Gardening Magazine

Planting First Early Potatoes

By Mwillis
At the weekend I planted my first potatoes of the year. They were four tubers each of "Winston" and "Annabelle", both First Early types, in other words ones that will mature in about 3 months.
Planting First Early potatoes
"Annabelle" is an oval shaped yellow-skinned potato with a waxy yellow flesh, allegedly ideal as a salad potato. I have not grown it before but it sounds good. "Winston" is a rather controversial variety. Everyone agrees that it is a good-looking one - definitely the one to choose if you are growing for exhibition - but opinions about its culinary value vary widely. One source says "The creamy, moist flesh of this first early variety has an excellent flavor and does not discolour on cooking", whereas another says "Flavour is lacking and the flesh has a watery consistency when cooked". It's hard to know who to believe. However, I note that this variety has earned an RHS Award of Garden Merit, so it can't be all that bad! There's only one way to find out for sure - try it myself.
My method of planting them is this: put a six-inch layer of composted stable manure in the bottom of the container; add a handful of pelleted chicken manure and a smaller handful of general-purpose fertiliser (I use "Growmore"); add a layer of general-purpose compost and place the potato tuber firmly in it, with the rose end (hopefully with chits!) uppermost. Cover the tuber with another layer of compost. By this time the container will be about half full. Place the container in a sheltered place outdoors, preferably under cover like this...
Planting First Early potatoes
This is one of the two new "Seedling Greenhouses" that I recently bought. They each accommodate at least 8 containers - 10 at a pinch. They will allow the potatoes to get maximum light whilst protecting them from the weather. Emerging potato shoots are particularly vulnerable to frost damage, which is exactly why I have acquired these greenhouses.

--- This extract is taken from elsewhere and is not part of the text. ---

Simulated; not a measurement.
{"formula": "ScVAs", "space_group": "Pnma", "property": "plasma frequency and Fermi velocity", "method": {"name": "r²SCAN", "program": "The DFT code and BoltzTraP2 26.3.1", "known_error": "In our tests on 28 metals, its plasma frequencies missed the measured ones by 13% in the median and were mostly too high, most of all in the magnets Fe and FeSn, at 1.7 and 2.6 times the measured."}, "notes": ["BoltzTraP2 interpolated the bands from 184 irreducible k-points. The sums over the Fermi surface are at 300 K, without spin–orbit coupling. The plasma frequency is Drude's, unscreened. All electrons are taken to have one mean free path λ, which isn't calculated. Correlations that make electrons heavier are left out.", "These are the figures of the magnetic order that is given, and can change much with that order."], "caution": "The crystal's structure or ground state is in some doubt; see the notes after the results.", "structure": {"cell": {"a": 6.776, "b": 3.641, "c": 8.076}, "sites": [["Sc", "4c", 0.0506, 0.25, 0.1631], ["V", "4c", 0.1189, 0.25, 0.5511], ["As", "4c", 0.2515, 0.25, 0.8577]], "relaxed_in": "r²SCAN", "starting_structure": "a calculated one from the Alexandria database"}, "values": {"plasma_frequency_eV": 2.48, "rms_fermi_velocity_1e5_m_per_s": 2.72, "resistivity_times_mean_free_path_1e-16_ohm_m2": 22.5, "lowest_plasma_frequency_eV": 1.8, "highest_plasma_frequency_eV": 3.15, "resistivity_times_mean_free_path_along_best_axis_1e-16_ohm_m2": 13.3, "resistivity_times_mean_free_path_along_worst_axis_1e-16_ohm_m2": 44.7}, "ground_state": {"method": "r²SCAN", "program": "dft", "energy_above_hull_meV_per_atom": 75, "magnetic_order": "antiferromagnetic"}, "notes_on_the_results": {"notes": ["The plasma frequency is 3.15 eV along b, 2.29 along a and 1.80 along c, with a root mean square of 2.48. On their own k-mesh, these sums have 0.53 states per eV and atom at the Fermi level.", "The resistivity times λ is 13.3 × 10⁻¹⁶ Ω m² along b, 27.7 along a and 44.7 along c, with a harmonic mean of 22.5.", "The remaining notes are on the crystal's structure and ground state.", "Only some starts reach its moments, and DFT often gives such a metal moments that the real one lacks, so this one's may not be real."]}, "run_times": {"this_property": ["r²SCAN single point with band energies, 3 runs (12 atoms, 440 k-points, spin-polarised): from 24 s (bands at 75 k-points) to 65 s (bands at 184 k-points) on 16 vCPUs, summing to 2.4 min.", "BoltzTraP2, band interpolation and Boltzmann transport, 2 runs (12 atoms, 10 bands): 3 s (75 irreducible k-points) and 3 s (184 irreducible k-points) on 4 vCPUs (AMD EPYC).", "Together these used 39 vCPU-minutes."]}}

You will have noticed that I am using old chicken manure containers for these potatoes, not the new big black containers I bought the other day, which I am reserving for my Second Early / Maincrop potatoes which need more space.
Planting First Early potatoes
The new greenhouses have a slightly different configuration to the one I had before, having a zip-up opening which is smaller than the top surface. I wonder if it will be any better at coping with rainfall? It will certainly be less convenient when the plants get too tall for the cover to remain closed.
Planting First Early potatoes
Did you notice that I have weighted-down the greenhouse with a brick at each corner? This is very necessary because it is very light and could easily be blown away by a strong wind.